Why nów is the time to go to Venice (or not?)
The locals are running away and cruise ships are being kept away. Venice seems to be sinking, literally or figuratively; can that be true?
Together on a gondola through narrow canals, or wandering through a one-of-a-kind maze of bridge and idyllic alleyways where every cobblestone seems to be placed at random. It’s the fairytale-like image that everybody will have on their minds when thinking of Venice. But if you want to experience this yourself, you better hurry!
Venezia no più
Venice is built on no less than 117 little islands, all connected by 400 bridges and 160 canals. From the Canal Grande, which runs through the city like an aorta, you can admire Venice’s many characteristic palaces and eye-catchers such as the Ponte Rialto and the Ponte della Costituzione. But the gorgeous Italian city is now suffering from its own popularity. With only 50.000 local inhabitants left, the city has shrunk significantly. Locals leave Venice in great numbers, which reduces a typical Venetian street to nothing but tourists. How could this have happened?

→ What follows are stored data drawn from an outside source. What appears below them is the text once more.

Pb4Hf3TiO12 [Pm]
functional: SevenNet-l3i5 (machine-learned potential)
formation energy from the elements: -2.51 eV atom⁻¹

cubic SrFeO3
functional: PBEsol+DMFT
largest long-lived d-shell local moment in the paramagnetic state: 3.702 Bohr magnetons
maximum instantaneous local moment of a d shell: 3.869 Bohr magnetons

cubic ScIrRh6 [Fm-3m], substitutional zirconium on the scandium site, 1 in 4
functional: BLYP
density of electronic states g(E) within roughly 0.4 eV on either side of the Fermi level: 0.939 states/eV per atom

TaWMo4RuIr [Pmm2]
functional: HSE06 hybrid DFT
formation energy from the elements: -0.07 eV atom⁻¹

fergusonite LaNbO4 [C2/c]
functional: PBE0
remark: doubtful: this method may have relaxed the cell to another structure than the given one
calculated maximum bandgap in the neighbourhood of the Fermi energy: 6.469 eV
calculated E_gap (HOMO-LUMO): 6.469 eV
experiment: band gap 4.35 eV (monoclinic fergusonite, powder, UV-vis diffuse reflectance)

RbKPb2I6 [R3], Te substituting for I (site 1 of 2), 1 in 18
functional: CAM-B3LYP
remark: doubtful
calculated maximum bandgap in the neighbourhood of the Fermi energy: 3.627 eV

hexagonal PtPd [P-6m2], neutral vacancy on the palladium sublattice, 36-atom cell
functional: optPBE-vdW
density of electronic states g(E) within roughly 0.4 eV on either side of the Fermi level: 1.679 states/eV per atom

monoclinic Mg2Pd5Au5 [C2/m], neutral vacancy on the gold sublattice (next to 3 Au, 2 Mg and 7 Pd), 36-atom cell, from the pure elements
functional: r²SCAN+rVV10
defect formation enthalpy ΔHf: 1.57 eV

Cs2NaVF6 [R-3m]
functional: DFT (PBEsol)
largest atomic spin magnetic moment: 1.621 Bohr magnetons

Mg2IrInO6 [R3], Ru substituting for Ir, 1 in 4
functional: r2SCAN meta-GGA
remark: not the ground state; doubtful: the cells may differ in a second way, such as a distortion that only some of them made, so their differences needn't come from the stated change
substitutional energy: -1.37 eV

tetragonal YScIn2N4(1 1 0) surface [P4mm], 7.0 Å film
functional: DFT-LDA
remark: doubtful: it includes the strain energy of another functional's geometry
γ_surf: 1.12 J/m^2

Ga5Ge [Cmmm], (100) surface, 11.7 Å film
functional: HSE06 hybrid DFT
remark: doubtful
density of electronic states g(E) within roughly 0.2 eV on either side of the Fermi level: 0.355 states/eV per atom

orthorhombic BaPtAl2 [Cmcm], neutral vacancy on the barium sublattice, 32-atom cell
functional: r2SCAN meta-GGA
density of electronic states g(E) within roughly 0.4 eV on either side of the Fermi level: 0.470 states/eV per atom

CaGaAl2, film with its surfaces parallel to the (001) planes, about 11 Å thick (on the ordered crystal's own axes), with In for the outermost Al
functional: DFT (PBEsol)
calculated E_gap: 0.00 eV

monoclinic SrAu2Sn2(0 1 0) surface [P21/m], 4.6 Å film
functional: r2SCAN meta-GGA
density of electronic states g(E) within roughly 0.2 eV on either side of the Fermi level: 0.456 states/eV per atom

monoclinic InGa5N4As2 [Cm]
functional: HSE12s
density of electronic states g(E) within roughly 0.4 eV on either side of the Fermi level: 0.031 states/eV per atom

Y3Fe2Ge7 [P2/m], neutral Fe interstitial, 24-atom cell
functional: r2SCAN meta-GGA
density of electronic states g(E) within roughly 0.4 eV on either side of the Fermi level: 0.473 states/eV per atom
spin polarization near EF: -15.93 %
net μ_spin per cell: 7.379 Bohr magnetons
largest atomic spin magnetic moment: 1.920 Bohr magnetons

Ti2InN [P63/mmc], Nb substituting for In, 1 in 8
functional: r²SCAN+D3(BJ)
density of electronic states g(E) within roughly 0.4 eV on either side of the Fermi level: 0.524 states/eV per atom

rhombohedral In2O3
functional: MACE-MPA-0 (machine-learned potential)
mean atomic volume: 13.2 Å³/atom
experiment: volume 12.61 Å³/atom (diffraction)

rhombohedral CdHg3Te4(11-20) surface [R3m], 11.5 Å film
functional: r2SCAN meta-GGA
calculated E_gap: 0.82 eV

tetragonal Co2HfSi2 [I4/mmm], substitutional rhodium on the silicon site, 1 in 10
functional: HSE06 hybrid DFT
density of electronic states g(E) within roughly 0.4 eV on either side of the Fermi level: 0.324 states/eV per atom

half-Heusler MgPdSb(1 1 0) surface, 15.5 Å film
functional: r2SCAN meta-GGA
remark: doubtful
density of electronic states g(E) within roughly 0.2 eV on either side of the Fermi level: 0.411 states/eV per atom

tetragonal In2Al3PAs4 [I-4m2], neutral vacancy on the aluminum sublattice (next to 2 As and 2 P), 30-atom cell, from the pure elements
functional: r²SCAN+D3(BJ)-ATM
remark: doubtful: it includes the strain energy of another functional's geometry
defect formation enthalpy ΔHf: 4.96 eV

alpha-GeS, substitutional tungsten on the germanium site, 1 in 16
functional: DFT-LDA
remark: doubtful: the moment doesn't fit the electron count, so bands are partly filled on this k-mesh
net μ_spin per cell: 2.617 Bohr magnetons
largest atomic spin magnetic moment: 1.416 Bohr magnetons

orthorhombic InAl3P3As [Pmm2], neutral phosphorus on the indium site, 32-atom cell
functional: DFT (PBEsol)
remark: doubtful
calculated E_gap (HOMO-LUMO): 0.000 eV

tetragonal LaCu4P3 [P4/mmm], neutral phosphorus on the copper site, 32-atom cell, from the pure elements
functional: r2SCAN meta-GGA
defect formation enthalpy ΔHf: 1.50 eV

monoclinic RuAsSe(1 1 0) surface [P21/c], 8.2 Å film
functional: revTPSS
ionization potential (IP): 4.97 eV

ThOsSi3 [I4mm], (100) surface, 6.3 Å film
functional: HSE06 hybrid DFT
work function: 4.16 eV

trigonal La2Fe3(10-10) surface [P-3m1], 7.0 Å film
functional: r2SCAN meta-GGA
density of electronic states g(E) within roughly 0.2 eV on either side of the Fermi level: 0.763 states/eV per atom
spin polarization near EF: -21.95 %
largest atomic spin magnetic moment: 2.405 Bohr magnetons

cubic Y3GaO [Pm-3m]
functional: r2SCAN meta-GGA
density of electronic states g(E) within roughly 0.4 eV on either side of the Fermi level: 0.581 states/eV per atom

L10 CoPt [P4/mmm], substitutional bismuth on the platinum site, 1 in 16
functional: DFT (PBEsol)
density of electronic states g(E) within roughly 0.4 eV on either side of the Fermi level: 1.178 states/eV per atom
spin polarization near EF: -58.42 %
net μ_spin per cell: 34.4 Bohr magnetons
largest atomic spin magnetic moment: 1.881 Bohr magnetons

tetragonal In5P4As [I-4], neutral vacancy on the indium sublattice (next to 1 As and 3 P), 30-atom cell
functional: r2SCAN meta-GGA
remark: doubtful: the moment doesn't fit the electron count, so bands are partly filled on this k-mesh
net μ_spin per cell: 2.25 Bohr magnetons
largest atomic spin magnetic moment: 0.309 Bohr magnetons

Too many tourists, not enough expenses
Every year, the city receives a whopping 30 million visitors, a lot of them day tourists and cruise ship passengers. Especially the latter group are a blow to Venice’s economy: because of all the all-inclusive, on-board service, these tourists are unlikely to spend anything while roaming through the city. The gigantic ships themselves, that stop short of cruising straight into the city, cause a lot of ruptures in the water level – which, in turn, damages the foundations of the city… And making it more likely for Venice to turn into another Atlantis soon.
Forbidden for cruise ships… and for tourists?
So many different people crammed together on such a small and instable piece of land is anything but beneficial to the environment – both nature, the city’s culture, and its people. Now, the nightmare that is this mass tourism has finally gotten through to the authorities, and new measures have been put in place. Large cruise ships are no longer welcome in Venice starting November 2017. Could an altogether cap on tourism be a possibility in the near future too..?
What do you think – one last ride in a gondola as long as it’s possible? Or would you rather not contribute to the downfall of the paradise that Venice used to be?